I am not the right to tell. What I do know is that I thoroughly enjoyed just sitting back and watch the slow-moving scenery in space. No rush, just a state of mind.

And yeah, I did try to stand in that primate scene in the desert, throwing a bone at the Stanley Kubrick exhibition in Berlin in 2005. Awesome.

Tuesday 3 September 2019

Shame (Skammen) (1968)



Skammen
Watching Ingmar Bergman’s “Skammen” (Shame) was a weird experience. Not because of surreal symbolism like in “Persona”, but because I watched people in Sweden exposed to war. Now, that may sound odd, but war is something I always associated with, you know, war zones. Second World War sites, Vietnam, the Middle East or more recently Syria or the former Yugoslavia. Sweden is like the entire opposite. I think the last war they have experienced must have been one of our failed invasions in the eighteenth century. Watching Swedish soldiers battling it out on Swedish soil with civilians subjected to all the terrors of war was downright surreal.

Except, all those scenes are so very familiar from many other parts of the world and seeing it happen in Sweden just reminds us that it could happen anywhere.

The point of view here is from a young couple, Eva (Liv Ullmann) and Jan (Max von Sydow), who lives secluded on a island, almost oblivious to a war that is raging. While not exactly bliss, their life is quiet and simple, and they talk of getting children. Sure, they are no longer musicians in an orchestra, but they get by and they have each other. Then as the war truly arrives to their little world everything is tossed upside down. In that process they are compelled to do despicable things and the change makes them self-loathing and angry and they come to despise each other.

It is this personal development that is at the heart of the movie, while the war itself is a strange, undefined monster that is simply there. We never know what anybody are fighting for, but that they do, and that fighting brings up the worst in people. With guns you become powerful and in the war context you can abuse that power freely and with the erosion of the moral foundation this power is more and more freely abused to the detriment of the human soul.

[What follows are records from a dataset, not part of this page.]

Output of a DFT surrogate for known or invented materials:

Formula & Symmetry & Case & Method & E_f [eV] \\
\hline
monoclinic C₆H₈N₂O₄ & No. 14 & neutral V_O defect, O-rich & ML-r2SCAN+rVV10 & 2.63 \\
orthorhombic WIr₈Tl & No. 65 & neutral V_W defect, W-rich & ML-DFT-r2SCAN & 3.00 \\
orthorhombic FrKS & No. 62 & neutral V_S defect, S-rich & ML-r2SCAN+rVV10 & 4.62 \\
La3Ni4Cu4 & Immm & neutral Ni vacancy, Ni-rich & ML-DFT-r2SCAN & 0.46 \\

P63/mmc MoTe2(0001)/I41/a CaMoO4(112); ML-r2SCAN+rVV10 with HSE06 band edges; valence band offset ΔEv (positive if lower in CaMoO4) 3.22 eV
{"compound": "La5Ge", "space_group": "Cmmm", "method": "ML-DFT (r2SCAN)", "shear modulus [GPa]": 18.2}
{"compound": "orthorhombic TaRu2", "space_group": "Pnma", "method": "ML-DFT (r2SCAN)", "shear modulus [GPa]": 115}
{"compound": "rhombohedral KNaV2F12", "space_group": "R-3", "method": "ML-DFT (r2SCAN)", "shear modulus [GPa]": 8.3}
{"compound": "monoclinic Cs2NdYTe4", "space_group": "P2/m", "method": "ML-DFT (r2SCAN)", "shear modulus [GPa]": 16.8}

Approximate values from a learned model for real and hypothetical materials (not calculations):

ML-PBEsol+U gives rhombohedral ZnPS₃ (space group R3̄) an ε(0) of 14.0.

ML-r2SCAN gives a (010)-oriented orthorhombic W₂Mo₂C₃ surface (space group Pmn2₁) a workfunction of 4.55 eV.

ML-r²SCAN+rVV10 gives a (110)-oriented cubic CaO surface (space group Fm3̄m) an ionization energy of 4.16 eV.

ML-r2SCAN gives trigonal Nb₉CrGa₁₆Co₃ (space group P3̄m1) a modulus of rigidity of 89 GPa.

ML-r2SCAN predicts that Nb3Tl on amorphous HfO2 (remark: a learned potential made the glass) has an unrelaxed W_ad of 1.31 J m-2.

ML-r2SCAN gives MgTiMo4Zn2 (space group P4/mmm) an unscreened plasma frequency of 3.44 eV.

ML-r²SCAN+rVV10 gives Ba₀.₅₅Hf₀.₄₅O₀.₆₇N₀.₅₂ glass (remark: a learned potential made the glass) a Young's modulus E of 59 GPa.

ML-r²SCAN with HSE06 band edges predicts that Gd_U in tetragonal Li₄UO₅ (space group I4/m) (remark: further charges may be stable; 4f levels left out) has an ε(-/0) − E_v of 1.14 eV.

ML-r2SCAN predicts that W₈₃B₁₇ glass (remark: a learned potential made the glass; the modulus is about 15% above a fully relaxed glass's) has a Young's modulus E of 252 GPa.

ML-r²SCAN with HSE06's shift gives amorphous Hf67Mo33 oxide (remark: a learned potential made the glass; this method failed a lab check) a predicted Tauc bandgap E_g of 3.93 eV.

an ML model of a learned potential gives amorphous Si52Y48 oxynitride with 29% N a mass density of 4.04 g/cm³.

ML-r2SCAN gives In₂O₃-SnO₂-ZnO-Ga₂O₃ glass (molar ratio 44.8:38.8:11.9:4.5) (remark: a learned potential made the glass) a total dielectric constant (electronic + ionic) of 15.5.

an ML model of a dielectric-dependent hybrid + SOC predicts that the junction between SrHf₀.₅Sn₀.₅O₃ and Ba₀.₅Pb₀.₅TiO₃, (001) orientation, at the in-plane lattice constant of PbZrO₃ (remark: this method failed a lab check) has a conduction band offset of Ba₀.₅Pb₀.₅TiO₃ with respect to SrHf₀.₅Sn₀.₅O₃ of -2.69 eV.

ML-r²SCAN with HSE06 band edges predicts that a NbCrN/Si (100) stack, with segregated Te (remark: this method failed a lab check) has a barrier height Φ_Bn of 0.41 eV.

ML-r2SCAN predicts that trigonal Eu₂Mg₃In₇Sn₃ (space group P3̄m1) has an E_form of -0.31 eV/atom.

ML-r²SCAN+rVV10 predicts that the (10-11) surface of Ge4SSe3 (space group R3m) has a specific surface energy of 0.38 J m-2.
Formula & Space group & Theory & Elastic modulus c$_{13}$ [GPa] \\
\hline
Tl2Si4O9 & P63/m & ML-r2SCAN+rVV10 & 41 \\
Mn$_5$Mo$_5$PSe & P4/nmm & ML-r2SCAN & 49 \\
Surrogate-model predictions for materials that may not exist (not simulated directly):

ML-r2SCAN+rVV10 predicts that the SrThN₂ (011̄2) surface (R3̄m, #166) has an ionization potential of 2.55 eV.
ML-r2SCAN+rVV10 gives the PbSe (100) surface (Fm3̄m, #225) an ionization potential of 4.59 eV.
ML-r²SCAN predicts that the Li₂Ge₂O₅ (101) surface (Imm2, #44) has an ionization potential of 6.62 eV.
ML-r²SCAN gives the K₂NiH₄ (001) surface (P1̄, #2) an ionization potential of 3.17 eV.
ML-r²SCAN predicts that the (10-2) surface of Rb3GaO4 (P21/c) has an ionization potential of 2.92 eV.
ML-r²SCAN gives the AcSmY₄Cu₂O₁₂ (111̄) surface (P1̄, #2) (remark: 4f levels left out) an ionization potential of 5.66 eV.
ML-r2SCAN+U+rVV10 predicts that the MgCr₂O₆ (100) surface (C2/m, #12) has an ionization potential of 7.24 eV.
ML-r2SCAN+rVV10 predicts that the (130) surface of BaSrZnP2 (Cmc21) has an ionization potential of 3.10 eV.
ML-r2SCAN+U gives the Sn₅W₈O₂₂ (0001) surface (P3̄m1, #164) an ionization potential of 5.25 eV.
ML-r²SCAN gives the (001) surface of K2Mg3SiAs4 (Ibam) an ionization potential of 2.54 eV.
ML-r²SCAN gives the In₂Ge₃SiS₂ (101̄0) surface (P3m1, #156) an ionization potential of 5.00 eV.
ML-r2SCAN+rVV10 gives the (001) face of AgBi₂O₂(AsO₄) (P2₁, #4) an ionization potential of 5.61 eV.
ML-r2SCAN+rVV10 predicts that the BaSe (100) surface (Fm3̄m, #225) has an ionization potential of 4.48 eV.
ML-r2SCAN+rVV10 gives the BaYBSe₄ (001) surface (P2₁/m, #11) an ionization potential of 3.19 eV.
ML-r2SCAN+U predicts that the Pb₂TiO₄ (0001) surface (R3̄m, #166) has an ionization potential of 4.82 eV.
ML-r2SCAN+U+rVV10 predicts that the (0001) face of CoNi₂GeO₃(AsO₄) (R3̄, #148) has an ionization potential of 5.63 eV.
ML-r2SCAN+rVV10 gives the Ca₂SnTe₃ (011̄4) surface (P3̄m1, #164) an ionization potential of 4.36 eV.
ML-r²SCAN gives the (100) surface of BaCuPdF6 (C2) an ionization potential of 6.28 eV.
ML-r2SCAN+U gives the BaNiCrF₇ (001) surface (P2₁/c, #14) an ionization potential of 6.37 eV.
ML-r²SCAN predicts that the GaAl₂P₃ (010) surface (Imm2, #44) has an ionization potential of 5.90 eV.
ML-r2SCAN+rVV10 gives the Ba₄Nd₄Cu₃Te₁₂Au (130) surface (Cmcm, #63) (remark: 4f levels left out) an ionization potential of 4.29 eV.
ML-r2SCAN+U predicts that the Be₂CaAl₂GeO₈ (100) surface (P2₁/m, #11) has an ionization potential of 6.19 eV.
ML-r2SCAN+rVV10 predicts that the Rb₂W₄O₈I₃Br₇ (100) surface (P1̄, #2) has an ionization potential of 6.22 eV.
ML-r2SCAN+rVV10 predicts that the Rb₃LiU₃S₈ (011̄8) surface (R3̄m, #166) has an ionization potential of 3.69 eV.
ML-r2SCAN+rVV10 gives the (101) surface of PbZnF4 (P4/mmm) an ionization potential of 7.22 eV.
ML-r²SCAN predicts that the (011) surface of Rb2KAlO3 (Cmme) has an ionization potential of 2.45 eV.
ML-r²SCAN predicts that the Co₂F₅ (010) surface (Ibam, #72) has an ionization potential of 7.71 eV.
ML-r²SCAN predicts that the Y₂Mg₃P₄ (201̄) surface (P2/m, #10) has an ionization potential of 4.25 eV.
ML-r2SCAN+rVV10 gives the (100) surface of Cs2ScGaHg2Se6 (P-1) an ionization potential of 4.75 eV.
ML-r²SCAN gives the Ca₂CuNbO₆ (111) surface (Fm3̄m, #225) an ionization potential of 5.54 eV.
ML-r²SCAN predicts that the (10-1) surface of Bi3AlTa12S36 (Cm) has an ionization potential of 5.88 eV.
ML-r²SCAN gives the K₂In₂As₃ (312̄) surface (C2/m, #12) an ionization potential of 3.58 eV.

{"formula": "Rb₂PtO₂", "sg": "No. 71", "case": "neutral vacancy on the platinum sublattice, Pt-rich", "xc": "ML-DFT-r2SCAN", "formation energy E_f [eV]": 2.15}
{"formula": "iodine in aluminum at 400 K", "xc": "ML-DFT-r2SCAN", "Gibbs energy of GB segregation [eV]": -1.81}
{"formula": "ScAlSi₂O₆", "sg": "No. 14", "xc": "ML-DD-r2SCANH with spin-orbit coupling", "estimated band gap [eV]": 6.51}
{"formula": "monolayer HfS2 on Os(0001)", "xc": "ML-r2SCAN+rVV10", "work per unit area to rigidly separate the interface [J m-2]": 1.40}
{"formula": "amorphous Ge43Si15Sb8S15Te19", "xc": "ML-r2SCAN+D3", "remark": "a learned potential made the glass", "estimated E_gap (excl. tail states) [eV]": 1.19}
{"formula": "monolayer GaTe contacted by VN(100)", "xc": "ML-r2SCAN+rVV10", "work per unit area to rigidly separate the interface [J m-2]": 0.40}
{"formula": "Zr2TaRe3", "sg": "R-3m", "xc": "ML-DFT-r2SCAN", "bulk modulus K [GPa]": 242}
{"formula": "NiBe3Se4", "sg": "P-43m", "xc": "ML-DFT-r2SCAN", "remark": "without LO-TO splitting", "highest-frequency Γ mode without LO–TO splitting [cm^-1]": 547}
{"formula": "amorphous SiO2/HfO2 with an oxide layer of 75% Lu and 25% V", "xc": "ML-DFT-r2SCAN", "remark": "a learned potential made the glass; this method failed a lab check; the HfO2 is largely crystalline", "V_th shift [V]": -0.171}
{"formula": "bilayer of BiO₂", "xc": "ML-r2SCAN+rVV10", "remark": "this method failed a lab check", "work of adhesion (W_ad) [J m-2]": 0.498}
{"formula": "amorphous Sb22Si14B12Se52", "xc": "ML-r2SCAN+rVV10", "remark": "a learned potential made the glass", "mass per unit volume [g cm⁻³]": 4.15}
{"formula": "ErYO₂(SeO₄)", "sg": "No. 9", "case": "neutral vacancy on the oxygen sublattice, O-rich", "xc": "ML-DFT-r2SCAN", "formation energy E_f [eV]": 1.37}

Eva and Jan experience getting abused for propaganda, to be arrested and interrogated. They have to suck up to those in power to give them what they want so they can survive, and they get their home destroyed by people looking for plunder. Jan degrades to the level where he kills for a pair of boots and Eva prostitutes herself to those with power.

The final scenes where they are refugees, drifting helplessly in a boat in open water ties up to our current reality, and symbolizes how alone and ruined they have become.

I consider this one of the better of Bergman’s movies, mostly because it is easier to decode than most and successfully brings home the points it wants to make, but also because it is a more difficult movie to make. A typical Bergman movie will place a handful of people in a room to act it out. Here there was an elaborate setting that played along. We did not in any way lose the personal and existential aspect, but the external played a part too. It is also successful in that it is truly disturbing to watch, even downright depressive. Nothing good comes out of war, not for the people inflicted by it and Bergman’s story does not pretend anything else. Watching people’s humanity get eroded and eventually stripped from them is not amusing, but it does not change that this is a good movie that works very well at what it is trying to say.

I would definitely recommend this movie, especially to those not used to Bergman’s movies, but it is not for a Sunday afternoon with the children.